Metamath Proof Explorer

Theorem om2

Description: Two ways to double an ordinal. (Contributed by RP, 3-Jan-2025)

Ref Expression
Assertion om2 
|- ( A e. On -> ( A +o A ) = ( A .o 2o ) )

Proof

Step Hyp Ref Expression
1 df-2o 
 |-  2o = suc 1o
2 1 oveq2i 
 |-  ( A .o 2o ) = ( A .o suc 1o )
3 1on 
 |-  1o e. On
4 omsuc 
 |-  ( ( A e.
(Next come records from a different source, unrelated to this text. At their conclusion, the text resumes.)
Crystal & Space group & Method & ΔE$_{f}$ [eV per atom] & measured \\
\hline
PrMnO$_{3}$ & Pnma & r2SCAN+U & -2.95 & - \\
KSnSb & P63mc & HSEsol & -0.37 & - \\
Pu2O3 & P-3m1 & DFT-r2SCAN & -3.37 & formation enthalpy -1715.4 kJ/mol, or -3.5558 eV/atom (beta) \\
Y2Co3Ni & C2/c & DFT-r2SCAN & -0.15 & - \\
LiCuAl$_{2}$Se$_{4}$ & I-4 & DFT-r2SCAN & -1.00 & - \\
PtGeS & Pca2$_{1}$ & DFT-r2SCAN & -0.68 & - \\
V6NiSn & Pm-3 & DFT-r2SCAN & -0.06 & - \\
Na$_{2}$Co$_{3}$S$_{4}$ & Cm & DFT-r2SCAN & -0.71 & - \\
La2CoMnO6 & C2/m & DFT-r2SCAN & -2.83 & - \\
SrMgF$_{4}$ & Cmc2$_{1}$ & DFT-r2SCAN & -4.02 & - \\
alpha-CsHF2 & I4/mcm & DFT-r2SCAN & -2.41 & formation enthalpy -923.8 kJ/mol (single crystal, 298 K) \\
Cs2Li3GaS4 & C222 & DFT-PBE & -1.26 & - \\
Tl4(CO3)Cl2 & Pmm2 & r2SCAN+rVV10 & -1.20 & - \\
LiAuS$_{2}$ & C2/m & DFT-HSE06 & -0.54 & - \\
CsCl$_{2}$ & I4/mmm & r2SCAN+rVV10 & -1.64 & - \\
Na2CuP & Cmcm & DFT-HSE06 & -0.44 & - \\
Computed values

formula, space group, case, observed, method, remark, ionization energy [eV]
MgCdSe2, R3m, "(11-20) surface, 8.6 Å film", -, r2SCAN meta-GGA, -, 6.29
r-BN, -, "2D form, 4 layers thick", -, r2SCAN+rVV10, doubtful, 6.10
Ba2SnO4, -, "thin (001)-oriented layer, ~13 Å thick, outermost Ba replaced by Pb", -, rev-vdW-DF2, -, 5.28
MgZnCl4, No. 12, "2D form, 2 layers thick", -, DFT-LDA, -, 8.07
PtPdSe2S2, No. 7, "2D form, 2 layers thick", -, HSE06@PBE, -, 5.72
SiCO4, No. 20, "(110) slab, d_slab = 9.0 Å", -, DFT (PBE), -, 8.99
TiO2, P6222, "(11-20) surface, 9.5 Å film", TiO2 (phase not stated): ionisation energy = 7.3 eV, r2SCAN+D3(BJ)-ATM, -, 7.56
Pb2SSe, No. 160, "(11-20) slab, d_slab = 4.2 Å", -, DFT-LDA, -, 5.00
SnTe2, Pa-3, "(001) surface, 14.9 Å film", -, DFT (PBEsol), -, 4.21
RbO, No. 71, "(100) slab, d_slab = 4.2 Å", -, WC, -, 1.91
CdSnS2, No. 160, "2D form, 2 layers thick", -, r2SCAN+D3(BJ), doubtful, 6.47
ZnHgSSe, No. 156, "(11-20) slab, d_slab = 8.3 Å", -, PBE+D3(BJ), -, 5.85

DFT results

According to rVV10, a two-dimensional (2D) nanosheet of trigonal SnB₂O₃F₂ [P31m] (1 monolayer) has a formation energy from the elements of -2.30 eV atom⁻¹.
According to GGA-PBEsol, cubic intermetallic HfRhPdSn [F4̄3m] has a formation energy from the elements of -0.74 eV atom⁻¹.
At the r²SCAN level, monoclinic Y₅TeSe₅ [C2/m] shows a formation energy from the elements of -2.02 eV atom⁻¹.
At the GGA-PBEsol level, tetragonal cadmium zinc sulfide CdZnS₂ [P4̄m2] shows a formation energy from the elements of -0.72 eV atom⁻¹.
According to BEEF-vdW, rhombohedral TaAg₃SSe₃ [R3m] has a formation energy from the elements of -0.43 eV atom⁻¹.
At the SevenNet-l3i5 (machine-learned potential) level, rhombohedral intermetallic Ru₃PtGa₄ [R3̄m] shows a formation energy from the elements of -0.39 eV atom⁻¹.
According to r²SCAN+rVV10, tetragonal barium manganese oxide Ba₂MnO₄ [I4/mmm] (remark: not the ground state) has a formation energy from the elements of -2.74 eV atom⁻¹.
According to WC, hexagonal magnesium aluminum boride MgAl₂B₆ [P6/mmm] (remark: doubtful: it includes the strain energy of another functional's geometry) has a formation energy from the elements of -0.13 eV atom⁻¹.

HSE06 hybrid DFT run on CrPO4 (chromic phosphate) (Imma, #74) finished: computed VBM–CBM gap = 4.46 eV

On /\ 1o e. On ) -> ( A .o suc 1o ) = ( ( A .o 1o ) +o A ) )
5 3 4 mpan2 
 |-  ( A e. On -> ( A .o suc 1o ) = ( ( A .o 1o ) +o A ) )
6 om1 
 |-  ( A e. On -> ( A .o 1o ) = A )
7 6 oveq1d 
 |-  ( A e. On -> ( ( A .o 1o ) +o A ) = ( A +o A ) )
8 5 7 eqtrd 
 |-  ( A e. On -> ( A .o suc 1o ) = ( A +o A ) )
9 2 8 eqtr2id 
 |-  ( A e. On -> ( A +o A ) = ( A .o 2o ) )